The chief U.S. diplomat in Cuba walked out in protest over President Fidel Castro's criticism of the Reagan administration during a three-hour speech honoring the 30th anniversary of the Cuban revolution.

In his speech Wednesday night, Castro assailed U.S. threats against Libya for its alleged chemical weapons plant but, curiously, omitted any reference to the U.S. downing of two Libyan jet fighters earlier in the day over the Mediterranean.Castro did say, however, that the United States has the "most powerful" chemical weapons arsenal in the world, then asked, "Why should it deny it to other countries?" Cuba is believed not to possess chemical weapons.

It was shortly after Castro alluded to this that Jay Taylor, who has headed the small U.S. mission in Havana for slightly over a year, rose from his seat in the diplomatic section and strode out.

There was no immediate comment from Taylor.

Meanwhile, after months of uncertainty about Soviet-Cuban relations, Castro offered strong praise for Moscow while bitterly criticizing U.S. policies toward the Third World.

Tens of thousands of spectators were present as Castro inaugurated a permanent fair designed to highlight Cuba's social and economic development over the past three decades.

The public was to have access to the pavillions at the fair starting Thursday.

In several speeches in recent months, Castro has made clear his unhappiness with the liberal reform policies of Soviet President Mikhail S. Gorbachev.

He has indicated his defiance of Gorbachev by affirming Cuba will never adopt any policy that "reeks of capitalism." On Sunday, Castro said Cuba will be guided by a policy of "socialism or death, Marxism-Leninism or death."

Although there was never any doubt the Soviet-Cuban axis would continue, Castro's emphasis seemed to undergo a revival.

"We will never forget the support received (from the Soviet Union) in decisive moments," Castro said. At another point, he said, "We support the policies of peace of the Soviet Union."

He also said Moscow and Havana see eye-to-eye on the international debt issue plaguing many Third World countries. He said that while the United States subjects its trading partners to unequal terms of trade, the Soviet Union has treated Cuba fairly on that same issue.

This was a reference to the Soviet purchase of Cuban sugar at prices above those of the world market and Soviet concessions in the sale of oil to Cuba.

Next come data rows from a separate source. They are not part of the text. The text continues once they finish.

Simulation summary

With ωB97M-V//PBE0-D3(BJ), we obtain for the gas-phase reaction SiF3(NEt2) → SiF3(NHEt) + C2H4 (remark: not checked against measurements) an enthalpy of activation at 298 K (one step) of 309.9 kJ/mol, a one-step activation free energy at 298 K and 1 bar of 310 kJ/mol, a one-step activation free energy at 500 K and 1 bar of 309 kJ/mol and a one-step activation free energy at 700 K and 1 bar of 308 kJ/mol.
With ωB97M-V//ωB97X-D3(BJ), we obtain for the gas-phase reaction HfI4 + cyclo[NHSiH2NHSiH2] → Hf(NHSiH2NHSiH2I)I3 (second reactant: a molecular model of a silazane ring of two Si; surface modeled: silicon nitride) (remark: not checked against measurements; a structure keeps a stray imaginary mode) an enthalpy of activation at 298 K (singlet pathway, from separated reactants) of -16.3 kJ/mol.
Simulation summary

Q: What does DFT (r2SCAN) give for Ca2Ir3AgSn4 (P-4m2)?
A: The worst-axis ρ0λ is 29.1 ×10⁻¹⁶ Ω m².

Computed values

With r2SCAN+rVV10, we obtain for the reaction [C3H7O]* + Mo(CO)6 → [C3H7O]Mo(CO)5* + CO at a full inhibitor layer of isopropanol (bound by iPrOH + OH* → C3H7O* + H2O; 3.6 per nm²), less one molecule per cell, on amorphous Al2O3 surface bearing 7.2 OH groups per nm² (surface cell area 1.11 nm²) (remark: one patch of a glass that a learned potential made; the slab has a lower form) a q_B(reacting O, TS) from Bader charge analysis of -1.36 e, a q_B(reacting Mo, TS) from Bader charge analysis of 1.45 e and a q_B(reacting C, TS) from Bader charge analysis of 1.17 e.

With r2SCAN+rVV10, we obtain for the reaction O-H* + Ru(tmm)(CO)3 → O-Ru(CO)3(tmm·H)* (Ru(tmm)(CO)3 = tricarbonyl(trimethylenemethane)ruthenium) at a full inhibitor layer of aniline (bound by aniline → C6H6N* + H*; 1.4 per nm²), less one molecule per cell, on dried a-SiO2 with strained, exposed Si sites and 1.4 free OH/nm² (surface cell area 1.45 nm²) (remark: one patch of a glass that a learned potential made; the slab has a lower form) a q_B(reacting O, TS) from Bader charge analysis of -1.48 e, a q_B(reacting H, TS) from Bader charge analysis of 0.60 e, a q_B(reacting Ru, TS) from Bader charge analysis of 0.94 e and a q_B(reacting C, TS) from Bader charge analysis of -0.18 e.

Calculations on the reaction [C2H5O]* + Ru(tmm)(CO)3 → [C2H5O]Ru(tmm)(CO)2* + CO (Ru(tmm)(CO)3 = tricarbonyl(trimethylenemethane)ruthenium) at a full inhibitor layer of ethanol (bound by EtOH + OH* → C2H5O* + H2O; 4.1 per nm²), less one molecule per cell, on amorphous TiO2 with 4.1 OH per nm² (1.46 nm² cell) with r2SCAN+rVV10 (remark: an unconfirmed saddle; one patch of a glass that a learned potential made) yield a q_B(reacting O, TS) from Bader charge analysis of -1.15 e, a q_B(reacting Ru, TS) from Bader charge analysis of 0.90 e and a q_B(reacting C, TS) from Bader charge analysis of 1.15 e.

With r2SCAN+rVV10, we obtain for the reaction [C5H7O2]* + Ru(dmbd)(CO)3 → [C5H7O2]Ru(dmbd)(CO)2* + CO (Ru(dmbd)(CO)3 = tricarbonyl(2,3-dimethylbutadiene)ruthenium) at a full inhibitor layer of acetylacetone (enol) (bound by Hacac + NH2* → C5H7O2* + NH3; 3.4 per nm²) on amorphous Si3N4 surface with 4.3 NH2 nm⁻² and 4.3 NH nm⁻² (surface cell area 1.16 nm²) (remark: an unconfirmed saddle; one patch of a glass that a learned potential made; the slab has a lower form) a q_B(reacting O, TS) from Bader charge analysis of -1.20 e, a q_B(reacting Ru, TS) from Bader charge analysis of 0.90 e and a q_B(reacting C, TS) from Bader charge analysis of 1.07 e.

Calculations on the reaction O-[C3H9Si]* + Hf(NMe2)4 → O-Hf(NMe2)3* + [C3H9Si]NMe2 (Hf(NMe2)4 = tetrakis(dimethylamido)hafnium) at a full inhibitor layer of hexamethyldisilazane (bound by SiMe3(NHSiMe3) + H* → SiC3H9* + SiC3H11N; 2.5 per nm²) on amorphous HfO2 surface bearing 6.7 OH groups per nm² (surface cell area 1.19 nm²) with r2SCAN+rVV10 (remark: an unconfirmed saddle; one patch of a glass that a learned potential made; other bonds change too) yield a q_B(reacting O, TS) from Bader charge analysis of -1.54 e, a q_B(reacting Si, TS) from Bader charge analysis of 2.95 e, a q_B(reacting Hf, TS) from Bader charge analysis of 2.47 e and a q_B(reacting N, TS) from Bader charge analysis of -1.28 e.

With r2SCAN+rVV10, we obtain for the reaction Ru(tmm)(CO)3 → Ru(tmm)(CO)2* + CO (Ru(tmm)(CO)3 = tricarbonyl(trimethylenemethane)ruthenium) at a full inhibitor layer of (dimethylamino)trimethylsilane (bound by SiMe3(NMe2) + H* → SiC3H9* + C2H7N; 3.9 per nm²), less one molecule per cell, on amorphous Ta2O5 surface bearing 4.7 OH groups per nm² (surface cell area 1.27 nm²) (remark: one patch of a glass that a learned potential made; the slab has a lower form) a q_B(reacting O, TS) from Bader charge analysis of -1.21 e, a q_B(reacting Ru, TS) from Bader charge analysis of 0.86 e and a q_B(reacting C, TS) from Bader charge analysis of 1.13 e.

crystal & space group & theory & formation energy [eV/atom] \\
\hline
CrCoGe & P63/mmc & r²SCAN & -0.1 \\
HgH2S & C2/m & r²SCAN+rVV10 & -0.1 \\
ScFeNiP2 & I-4m2 & r²SCAN & -0.9 \\
Fr2KRhF6 & Fm-3m & r²SCAN & -2.6 \\
Cs2PmUSe4 & P2/m & r²SCAN+rVV10 & -1.8 \\
Ba3PdBi2 & Pnma & r²SCAN+rVV10 & -1.1 \\
LiV2O2(BO3) & P21/c & r²SCAN+U & -2.6 \\
La2HfSe5 & Pnma & r²SCAN & -2.1 \\
CsKS & Pnma & r²SCAN+rVV10 & -1.3 \\
HfNiAuAl & P-3m1 & r²SCAN & -0.6 \\
BaNi2S3 & Cmcm & r²SCAN & -1.1 \\
ordered Mg0.5Zn0.5Pt & Cmmm & r²SCAN & -0.8 \\
SrTi3Bi4 & Fmmm & r²SCAN+rVV10 & -0.5 \\
Rb2SiTe2S & P-1 & r²SCAN+rVV10 & -1.0 \\
FrRbSe2 & P-62m & r²SCAN+rVV10 & -1.1 \\
TlHfH2Cl8 & C2/m & r²SCAN+rVV10 & -1.3 \\
LiAg2CuCl6 & P1 & r²SCAN & -0.9 \\
V2CrIr5 & Pbam & r²SCAN & -0.5 \\
CoTiTe2 & Cmce & r²SCAN+rVV10 & -0.6 \\
Gd3YAl4O12 & Pm & r²SCAN & -3.6 \\
ZnNb4Se8 & P63/mmc & r²SCAN & -1.0 \\
MgPdIn & I4mm & r²SCAN & -0.5 \\
LaIrAl2 & R-3m & r²SCAN & -0.8 \\
Li2AuVO2 & P-3m1 & r²SCAN & -1.8 \\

Calculated properties

With r²SCAN, we obtain for orthorhombic manganese cobalt silicide (MnCo6Si) (Amm2, No. 38) a volume per atom of 11 Å³ per atom.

Computed values

monoclinic TaSe₂ (C2/m, No. 12) | PBE | energy of formation: -0.77 eV per atom
monoclinic Lu₄Ni (P2₁/c, No. 14) | PBE | energy of formation: -0.20 eV per atom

crystal	symmetry	system	theory	remark	E_f [eV]
Mn₆N	C2/m	Cᵢ⁰, supercell of 28 atoms, under manganese-rich conditions	HSE06	doubtful: it includes the strain energy of another functional's geometry	-0.46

DFT results

formula & symmetry & functional & remark & formation energy [eV per atom] \\
\hline
orthorhombic Al3 Sr2 & Fdd2, no. 43 & optB86b-vdW & - & -0.25 \\
orthorhombic Al1 Cu1 Se1 Te1 & I2$_1$2$_1$2$_1$, no. 24 & HSE06 hybrid DFT & - & -0.64 \\
monoclinic Ag4 Ba3 Sr1 Te6 & Cm, no. 8 & OFR2 & - & -1.13 \\
trigonal Hf3 Se5 Te1 & P31m, no. 157 & r²SCAN+D3(BJ) & - & -1.45 \\
MgAsTe & Pmn21 & DFT-LDA & doubtful: it includes the strain energy of another functional's geometry & -0.29 \\
hexagonal As1 Hg2 P1 Sr2 & P-6m2, no. 187 & rMS-RPBEl & - & -0.58 \\
trigonal Al2 Ga4 P1 Sb5 & P3m1, no. 156 & DFT-LDA & - & -0.17 \\
monoclinic ordered AgBr$_{1.5}$Cl$_{0.5}$ & Pm, no. 6 & HSE06+D3(BJ) & - & -0.35 \\
trigonal Ca2 Ni3 & P-3m1, no. 164 & HSE06 hybrid DFT & - & -0.02 \\
ThTeF2 & Pmmn & vdW-DF-cx & doubtful: it includes the strain energy of another functional's geometry & -3.05 \\
rhombohedral Al4 As2 P1 Sb1 & R3m, no. 160 & r2SCAN meta-GGA & - & -0.52 \\
PtNiAl2 & Fm-3m & RPA@r²SCAN & - & -0.81 \\
orthorhombic Hf1 O8 Si1 Sn2 & Cmm2, no. 35 & GGA-PBEsol & - & -2.36 \\
cubic Cr1 Mn2 Ru1 & Fm-3m, no. 225 & DFT-LDA & doubtful & 0.24 \\
Ga3P2As & P3m1 & PBEsol+SOC & doubtful: it includes the strain energy of another functional's geometry & -0.36 \\
tetragonal Pd6 Si1 Y1 & P4/mmm, no. 123 & AM05 & - & -0.66 \\
tetragonal Hg1 N2 Sn1 & I-42d, no. 122 & HSE06 hybrid DFT & - & 0.60 \\
tetragonal C1 Hf2 N2 Ta1 & I4/mmm, no. 139 & r2SCAN meta-GGA & - & -1.50 \\
rhombohedral Ga1 O3 Sc1 & R3c, no. 161 & r²SCAN+D3(BJ) & - & -2.97 \\
Li2MgIn & Fm-3m & vdW-DF-cx & - & -0.24 \\
orthorhombic Al1 As1 B2 P2 & Imm2, no. 44 & GGA-PBEsol & - & -0.16 \\
monoclinic As2 P1 Sb3 Sc6 & C2/m, no. 12 & HSE06 hybrid DFT & - & -1.37 \\
monoclinic Ge2 H6 K1 Na1 & Pm, no. 6 & GGA-PBEsol & - & -0.10 \\
CrMoNi8 & P4/m & DFT-LDA & doubtful: it includes the strain energy of another functional's geometry & -0.07 \\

Among those attending the speech were President Daniel Ortega of Nicaragua and Namibian rebel leader Sam Nujoma.

Castro expressed deep concern over a proposal, apparently strongly supported by the United States, for a reduction in the U.N. peacekeeping force that will oversee the pending transition of Namibia to independence from South African colonial rule.

According to Nujoma, the proposal entails a reduction from 7,500 to 3,000 in the U.N. troop presence.